The call comes from Andrew Turner, chief executive at specialist buy to let broker Commercial Trust Limited, who says that while the ban will initially apply only to renewals of tenancies and new tenancies and will exclude statutory and contractual periodic tenancies that arise after June 1 it appears the fee ban will be applicable to pre-existing tenancies from June 2020.
“From that date, any clauses in the agreement that permitted subsequently outlawed charges, will become ineffective. In the context of Section 21, this is essential information” says Turner.
“After that date, if a landlord or agent makes a charge that relates to a banned fee, they must return this within 28 days, or it will be considered unlawful and will render a Section 21 ineffective” he cautions.
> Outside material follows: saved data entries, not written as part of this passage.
* V7Sn [No. 139]: DFT-PBEsol shear modulus of elasticity 55 GPa, Young's modulus E 151 GPa
* ScHf2N3(10-12) surface [No. 164], slab: large: RPBE energy of fluorine adsorption with the revised Perdew–Burke–Ernzerhof (RPBE) functional -2.44 eV
* MnHf14ZrO32 [No. 1]: DFT-r2SCAN shear modulus of elasticity 100 GPa, Young's modulus E 261 GPa
* PbGaO(BO3) [Pnma]: DFT-r2SCAN magnetic moment 0.00 μB per atom
* ErWC2 [No. 166]: DFT-r2SCAN enthalpy of formation -0.34 eV/atom
* Zr18B36C [No. 65], no spin: DFT-r2SCAN crystallographic density Dx 5.99 g/cm^3, cohesive energy (E_coh) 7.00 eV/atom, density of states at the Fermi level 0.104 per eV per atom
* Sm2Pd5Cu5(1 0 0) surface [No. 65]: DFT-r2SCAN γ_surf 1.45 J/m2
* wurtzite-stannite CZGS: DD-r2SCANH with spin-orbit coupling calculated band gap 1.88 eV; vs observed: band gap = 2.07 eV (wurtz-stannite, indirect, E parallel to a, extrapolated to 0 K, polarised optical absorption)
* LiMgSb(2 1 0) surface [No. 216]: DFT-r2SCAN γ_surf 0.33 J/m2
* Er3InSe2(0 1 0) surface [No. 71]: the study of adsorption in HSE06+D4 (starting from r2SCAN's structures) HSE06+D4 adsorption energy of hydrogen -0.45 eV
* AlTa2O6(1 1 0) surface [No. 136]: DFT-r2SCAN ionization energy 4.56 eV
* BaV4O9 [No. 13]: r2SCAN+U maximum local magnetic moment 0.78 Bohr magnetons, magnetization 0.00 T, lowest energy among non-FM spin configurations, referenced to FM -3 meV per magnetic atom
* Sc2Al3(1 1 0) surface [No. 43]: r2SCAN+rVV10 γ_surf 1.61 J/m2
* GeAs4Se8(1 0 0) surface [No. 216]: r2SCAN+rVV10 γ_surf 0.25 J/m2
* ZnBe2Se3 [Cc], Ir on Zn's site: the study of a defect in HSE06 (with r2SCAN's lattice and size correction) HSE06 donor charge transition level below the conduction band minimum 3.01 eV, acceptor transition level of the defect above the valence band maximum (HSE06) 2.24 eV, HSE06 ionization energy of the deepest defect level, measured from the nearer band edge 1.29 eV
* Bi(TeO3)I [P21/c]: r2SCAN+D4 magnetic moment 0.00 μB per atom
* BaTi5O11 (barium pentatitanate) [No. 14]: DFT-r2SCAN STH level depth 1.73 eV, self-trapped hole (STH) binding energy 0.634 eV
* SrCa3O4 [No. 221]: DFT-r2SCAN magnetic moment 0.00 μB per atom
* PbMg4Fe3P16O48 [P-1]: r2SCAN+U (remark: the magnetic order is undecided) maximum local magnetic moment 3.51 Bohr magnetons, magnetization 0.05 T, lowest energy among non-FM spin configurations, referenced to FM -1 meV per magnetic atom
* RbLaW2O8 (rubidium lanthanum tungstate) [No. 12]: DFT-HSE06 enthalpy of formation -2.57 eV/atom
* YNiGe [Pnma]: DFT-r2SCAN bulk elastic modulus 112 GPa
* SrIrGa3(1 0 0) surface [No. 107]: DFT-r2SCAN work function Φ 3.58 eV
* MgHg2Cd2Se5 [No. 119], Li_{i} defect: a hydrogen-like model (on r2SCAN+rVV10's band mass) (remark: a hydrogen-like estimate) EC − ED 0.01 eV, deepest defect energy level (above the VBM or below the CBM, whichever is closer) 0.01 eV
* ZnTi6N4 [No. 63]: DFT-r2SCAN magnetic moment 0.00 μB per atom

Calculated properties

Crystal	Space group	Case	Method	E_vac − EF [eV]
Ca2Sn2AsP	-	slab model of the (110) surface, about 12 Å thick	DFT (r2SCAN)	3.95
(010) NiAgCu2Al6 surface	No. 8	6.2 Å film	DFT (LDA)	4.58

trigonal BaSnWO₆ (P312) by PBEsol → elastic stiffness constant C33 87.73 GPa, elastic stiffness constant C44 30.01 GPa, VRH Poisson's ratio 0.324, polycrystalline longitudinal sound velocity 4.592 km s⁻¹, polycrystalline transverse sound velocity 2.342 km s⁻¹, Debye temperature from elastic constants 312.7 K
At the r²SCAN on HSE06 geometries level, cadmium on a lattice site in Si-I (charge 0, spin 1, about C3v symmetry, nucleus: Si with 3 Si at 2.31 to 2.34 Å and 1 Cd at 2.57 Å, with the most spin, mean of 3 alike) (remark: the ground state is unsure) shows a local spin population from Voronoi analysis of 0.253 electrons.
Within PBEsol, Si: the Si(001) surface with 4 O and 1 H added, structure bd8baf is found to have an E − E_initial of -6.80 eV.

Calculated properties

Task: estimate the PBEsol with the coupling to phonons result for Cr3Si [Pm-3n].
Answer: linear specific heat coefficient 8.23 mJ/(mol K²)

Task: estimate the PBEsol with the coupling to phonons result for ZrAl [P4/mmm, tetragonal].
Answer: linear specific heat coefficient 5.55 mJ/(mol K²)

Q: What does PBEsol with the coupling to phonons give for L10 TiGa [P4/mmm, tetragonal]?
A: The linear specific heat coefficient is 4.29 mJ/(mol K²).

Q: What does PBEsol with the coupling to phonons give for Th2CN [R-3m, rhombohedral]?
A: The linear specific heat coefficient is 4.77 mJ/(mol K²).

Task: estimate the PBEsol with the coupling to phonons result for ZrBeSi [P63/mmc].
Answer: linear specific heat coefficient 1.17 mJ/(mol K²)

PdNa2F5 (P21/c) / r2SCAN+rVV10 / G-modulus 16 GPa / modulus of elasticity in tension 44 GPa
InBa (Cmcm) / DFT (r2SCAN) / G-modulus 16 GPa / modulus of elasticity in tension 40 GPa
Calculated properties

[r2SCAN] VRhAs in Pnma, (210) surface, ending in As over V, from the bulk band edges: IP = 4.48 eV
[r2SCAN] Zn5TeSe4 in I-4m2, (1110) surface, ending in Zn5TeSe4 over Zn5TeSe4, from the bulk band edges: IP = 5.64 eV
[r²SCAN+rVV10] Nb2SiTe4 in P21/c, (001) surface plane, 2 Te termination above Nb2Si, from the bulk band edges: IP = 4.49 eV
[r²SCAN+rVV10] Ge4SeS3 in Pm, (103) surface, ending in Ge over half a plane of S, GeSe (out of GeSeS) and Ge, from the bulk band edges: IP = 4.77 eV
[r²SCAN+U] Sr3Cr2MoO9 in P-3m1, (10-11) surface, ending in CrO2 over SrO and MoO2, from the bulk band edges: IP = 4.91 eV
[HSE06] Dy2O2(CN2) in P-3m1, (10-10) surface, ending in half a plane of CN2 over DyO, from the bulk band edges (remark: 4f levels left out): IP = 6.55 eV
[HSE06] H4NaO8PS in P21, (001) surface plane, H termination above O, O and P, from the bulk band edges: IP = 8.23 eV
[HSE06] BaIr2Si9 in C2/c, (010) surface plane, a half-occupied layer of Si termination above Ba, from the bulk band edges: IP = 4.91 eV
[HSE06] Be4NaO7Sb in P63mc, (0001) surface plane, Be termination above NaO3, from the bulk band edges: IP = 6.70 eV
[r2SCAN] AsBSi2 in I-42d, (101) surface plane, a half-occupied layer of Si termination above As, from the bulk band edges: IP = 4.95 eV
[r²SCAN+U] Mg5Ni3O8 in R-3m, (01-12) surface, ending in Mg2Ni2O4 over Mg3NiO4, from the bulk band edges: IP = 5.17 eV
[HSE06] BaCu3InS4 in Ama2, (110) surface plane, 3 S termination above CuS, from the bulk band edges: IP = 5.45 eV
[r²SCAN+rVV10] Ba3OSb4 in P21/c, (011) surface plane, Sb termination above Sb and Sb, from the bulk band edges: IP = 3.65 eV
[HSE06] MnPSe3 in R-3, (01-12) surface plane, a half-occupied layer of Se termination above Mn, 2 Se and P, from the bulk band edges: IP = 5.84 eV
[HSE06] 2H-SeZn, (21-30) surface plane, SeZn termination above SeZn, from the bulk band edges: IP = 6.25 eV; vs observed: SeZn (F-43m): ionisation energy 6.76 eV
[HSE06] Ba2MoO5 in P1, (001) surface plane, O termination above Ba, O and Ba, from the bulk band edges: IP = 5.70 eV
[HSE06] PbGe(PO4)2 in C2/c, (100) surface, ending in half a plane of Pb over O, from the bulk band edges: IP = 6.87 eV
[r²SCAN+rVV10] Ba3I2S4 in C2/c, (001) surface plane, a half-occupied layer of S termination above I, S, 3 Ba, S, I and 2 S, from the bulk band edges: IP = 5.93 eV
[r2SCAN] CsF7Sb2 in C2/c, (100) surface plane, a half-occupied layer of F termination above SbF, from the bulk band edges: IP = 7.47 eV
[HSE06] CCoO3 in R-3c, (10-14) surface plane, O termination above CoCO, from the bulk band edges: IP = 7.52 eV
[r2SCAN] Ca2O4Ti in Fddd, (001) surface plane, 2 O termination above Ca2Ti, from the bulk band edges: IP = 6.87 eV
[r2SCAN] In3GaP4 in P-43m, (210) surface, ending in P over InGa, from the bulk band edges: IP = 5.14 eV
[HSE06] AuPO4 in C2/c, (110) surface, ending in half a plane of Au over 2 O, from the bulk band edges: IP = 9.01 eV
[r2SCAN] orthorhombic FeTe2, (100) surface plane, Te termination above Fe, from the bulk band edges: IP = 4.89 eV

Calculated properties

HSE03 predicts that the (10-10) surface of Zr2Co3Al in P63/mmc (8.7 Å film) has a work function of 3.7 eV.
PBEsol+D3(BJ) gives the (100) AlB2P2As surface in I-4m2 (5.2 Å thin film) (remark: doubtful: the cell's symmetry or starting geometry may have kept it from a lower structure) a work function of 5.2 eV.
HSE06 predicts that the (11-20) HfAuAl surface in P-6m2 (6.6 Å thin film) has a work function of 4.5 eV.
PBEsol gives the (010) CoPdAu2Sn4 surface in C2/m (10.3 Å thin film) a work function of 4.6 eV.
PBEsol gives the (100) WPt4Cu3 surface in I4/mmm (5.8 Å thin film) a work function of 5.3 eV.
r2SCAN predicts that the (0001) Te surface in P3121 (9.9 Å thin film) has a work function of 4.7 eV. In the lab, Te (P3121) shows a work function of 4.95 eV.
HSE06 predicts that the (010) surface of Ti3Mo5 in C2/m (11.2 Å film) has a work function of 4.7 eV.
HSE06 predicts that the (010) surface of TiNb2Mo3 in Cmm2 (6.8 Å film) has a work function of 4.7 eV.
HSE06 predicts that the (110) NbMo4Cr surface in P4/mmm (8.8 Å thin film) has a work function of 4.7 eV.
PBEsol gives a (001)-oriented film of Nb2Co7 (approximately 12 Å thick, with Ru on the outermost Co sites) a work function of 5.1 eV.
PBEsol predicts that a (100) film of LaIrAl3 (about 9 Å thick, with Ga for the outermost Al) has a work function of 3.9 eV.
r2SCAN predicts that the (110) surface of V3Ir in Fm-3m (10.5 Å film) has a work function of 4.8 eV.
SCAN+rVV10 predicts that the (110) surface of ScAuAg in P4/mmm (9.9 Å film) has a work function of 4.2 eV.
optB88-vdW gives the (001) surface of Hf5C4N in I4/m (9.2 Å film) a work function of 3.9 eV.
r²SCAN+rVV10 gives the (100) Mg4Rh3Cu surface in I4/mmm (10.9 Å thin film) a work function of 4.2 eV.
HSE06 predicts that the (010) surface of Au2Zn2Al in Cmc21 (13.7 Å film) has a work function of 4.3 eV.
r2SCAN gives a (11-20)-oriented film of SrCaRhGa (film thickness ~11 Å, plane indexed on the ordered lattice, Sn replacing the outermost Ga atoms) a work function of 3.3 eV.
LDA predicts that the (11-20) CoPt2Ni4 surface in R3m (6.5 Å thin film) has a work function of 4.7 eV.
PBEsol predicts that the (101) Y3Ag2In surface in P4/mmm (3.4 Å thin film) has a work function of 3.7 eV.
HSE06 gives the (110) Pt2Ni8Ga surface in C2/m (10.4 Å thin film) (remark: doubtful) a work function of 4.4 eV.
HSE12s gives the (100) CuZn8 surface in I4/mmm (8.0 Å thin film) a work function of 4.1 eV.
LDA gives the (100) surface of CoTi2Ge2 in P4/mbm (6.1 Å film) a work function of 4.1 eV.
PBEsol predicts that the (100) La2SbTe3 surface in P4/nmm (4.4 Å thin film) has a work function of 5.1 eV.
PBEsol predicts that the (110) Ti2Ni surface in Cmcm (8.5 Å thin film) has a work function of 3.9 eV.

Formula	Symmetry	Theory	Volume [Å³ per atom]	experiment
tetragonal BaO2	I4/mmm	r2SCANh	16.5	volume = 16.52 Å³/atom (diffraction)
tetragonal TlCu4S3	P4/mmm, no. 123	r²SCAN	17.5	-
tetragonal LaCdO	P4/nmm, no. 129	r²SCAN	24.2	-
monoclinic SnNbO4	Cm, no. 8	r²SCAN	13.2	-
First-principles data

Formula & Case & Method & Mean bond length ⟨Nb–F⟩ [Å] & Mean distance from niobium to its oxo oxygen atoms [Å] & ⟨r(Nb–O$_{OH}$)⟩ [Å] & d$_{avg}$(Nb–OH₂) [Å] & n$_{HB}$ donated to outer-shell waters & Number of HOH···solute hydrogen bonds from the outer waters \\
\hline
aqueous [NbOF(OH)$_3$(H$_2$O)]⁻ ion & octahedral, S = 0 & B3LYP-D4/C-PCM with 12 explicit outer waters & 2.020 & 1.743 & 2.006 & 2.505 & 5 & 7 \\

the high-k/metal gate stack of TiN, 2.2 nm HfO2 and 0.7 nm interfacial SiO2 with 3 Al at the cap plane, 3 atom(s) missing from the O plane and 4 missing from the contact plane was studied in PBE, where its threshold voltage equals 0.789 V, its base-10 logarithm of the gate leakage current density equals -9.79 A/cm², its number of channel carriers per unit area equals 0.0210 10¹²/cm², its effective WF equals 5.00 eV and its work of separation per unit area equals 5.75 J m⁻².
Within drift-diffusion with the PBEsol/HSE06 barrier, the MoC metal gate on 2.3 nm HfO2 over 0.4 nm SiO2 (cap plane: 1 Sc, oxygen plane: 3 N, contact plane: 2 Re) is found to have a threshold voltage of 0.456 V.
TiC on 2.8 nm HfO2 and 0.4 nm SiO2, cap plane with 1 Sc, oxygen plane with 3 N, contact plane with 4 Ta was studied in PBE, where its threshold voltage equals -0.129 V, its number of channel carriers per unit area equals 14.6 10¹²/cm², its effective WF equals 4.08 eV and its work of separation per unit area equals 6.54 J m⁻².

We ran PBEsol on cubic NbO3Sr (biaxially strained by -0.75% in the (110) plane) and found that its density is 5.894 g/cm³, its mean distance to the nearest neighbour is 2.165 Å, its shortest distance from O to its first shell of neighbours is 1.994 Å, its longest distance from O to its first shell of neighbours is 2.009 Å and its strain normal to the (110) plane is 0.686 %.
We ran PBE on Al3Ga4InN8 in Cm (uniaxial strain ε = +1% along [001]) and found that its hole mass (harmonic mean over directions) is 0.649 m_e, its energy relative to the unstrained cell is 0.933 meV/atom and its uniaxial stress, positive in tension is 2.635 GPa.
When NbO8Rb3 (I-42m) is measured, a = 7.061, c = 8.063 Å (single crystal, single-crystal X-ray diffraction). We ran PBE on NbO8Rb3 in I-42m and found that its lattice constant a is 7.182 Å, its lattice constant c is 8.263 Å, its density is 3.719 g/cm³ and its mean distance to the nearest neighbour is 1.895 Å.
When hafnium germanate (HfGeO4) in P-421m (biaxially strained by +2.4% in the (001) plane) is calculated with PBEsol (remark: without LO-TO splitting), the highest zone-center phonon frequency is 768 cm⁻¹.
We ran MACE-MPA-0 (machine-learned potential) on HfNbO6Sr2 in P4/mmm and found that its shear modulus (Hill average) is 82.76 GPa, its Young's modulus (Hill average) is 212.2 GPa, its elastic constant C11 is 330.8 GPa, its elastic constant C12 is 74.93 GPa, its elastic constant C13 is 82.30 GPa and its elastic constant C33 is 318.2 GPa.
We ran SevenNet-0 (machine-learned potential) on GaO6Y3 in R3 and found that its volume is 13.6 Å³ per atom.
We ran PBEsol on ordered PbSe0.5Te0.5 in P3m1 and found that its density is 6.695 g/cm³, its mean distance to the nearest neighbour is 3.001 Å, its lattice constant a is 5.280 Å, its lattice constant c is 6.380 Å and its mean distance from the Pb site to its 4 nearest neighbours is 3.049 Å.
When ordered Hf0.5Zr0.5Ge in P4/mmm is calculated with SevenNet-0 (machine-learned potential), the lowest optical phonon at the zone centre (negative if imaginary) is 44.82 cm⁻¹.
When Mg3SnZn2O6 in Cm is calculated with MACE-MPA-0 (machine-learned potential), the formation energy is -2.05 eV per atom.
When FeRuTe4 in P2/m (+2% strain along the [010] axis, no transverse cell relaxation) is calculated with LDA, the energy relative to the unstrained cell is 5.592 meV/atom and the uniaxial stress, positive in tension is 4.190 GPa.
We ran PET-MAD-S 1.6 (machine-learned potential) on Ge3S2Se in I4/mmm and found that its formation energy is -0.15 eV per atom.
Experiment gives TaAs (I41md) a highest zone-centre phonon of 261 cm⁻¹ (at room temperature, by polarised Raman scattering, on a single crystal). When tantalum arsenide (TaAs) in I41md is calculated with rev-vdW-DF2 (remark: without LO-TO splitting), the highest zone-center phonon frequency is 254 cm⁻¹.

{"formula": "W4NbSi10", "sg": "I4/mmm", "case": "As_Si (site 3 of 5), doped with 5% arsenic", "xc": "GGA-PBEsol", "electronic density of states near the Fermi level (within about 0.4 eV) [states/eV per atom]": 0.203}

DFT results

formula, case, method, remark, result
non-crystalline Al2O3 with 7.2 surface OH groups per square nanometer, "reaction [C2F3O2]* + MoO2Cl2 → Cl* + [C2F3O2]MoO2Cl* at a full inhibitor layer of CF3COOH (bound by CF3COOH + OH* → C2O2F3* + H2O; 3.6 per nm²), less one molecule per cell,, 1.11 nm² periodic slab model", r2SCAN+rVV10, one patch of a glass that a learned potential made; the slab has a lower form, partial charge of the reacting Al atom at the transition state from Bader analysis 2.58 e; partial charge of the reacting O atom at the transition state from Bader analysis -1.29 e; partial charge of the reacting Mo atom at the transition state from Bader analysis 2.59 e; partial charge of the reacting Cl atom at the transition state from Bader analysis -0.71 e
"AlN(10-10), with one NH2 on each top Al and one H on each top N", "reaction N-AlMe2* + NH3 + NH3 → N-AlMe(NH2)* + CH4 + NH3 (co-reactant's ligand exchange; following N-H* + AlMe3 → N-AlMe2* + CH4; the grafted Al is bonded to one N and one NH2 of the surface), 0.93 nm² cell", r2SCAN+rVV10, -, QTAIM (Bader) charge of the reacting Al atom at the transition state 2.49 e; QTAIM (Bader) charge of the reacting C atom at the transition state -0.56 e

“It should also be noted that the new rules only apply to assured shorthold tenancies, student accommodation and licenses.
“It is important for landlords and letting agents to fully understand the implications of the Tenant Fees Bill in the context of affected tenancy agreements and Section 21. It’s worth spending some time to review existing tenancy agreements and templates to ensure that these will remain fit for purpose after June 1 this year.”
From June 1 2019 a wide range of issues that landlords and letting agents currently charge for, will become unlawful.
Among the fees that will be banned are:
– Charges for a guarantor form;
– Credit checking;
– Inventory checks;
– For domestic cleaning;
– For taking up references;
– Professional cleaning;
– Having the property de-flead as a condition of allowing pets in the property;
– Administration costs;
– Requirements to have specific insurance providers;
– Gardening provisions.
There are a few charges which will be exempt from the ban, namely holding deposits, rent, deposits and charges related to contractual defaults.
Turner says: “So, moving forwards, it would make sense for landlords or letting agents to ensure that future tenancy agreements do not mention any of the above banned charges. Of course there may be potential issues for tenancy agreements already in effect, which may include clauses allowing some of the above events to be chargeable.”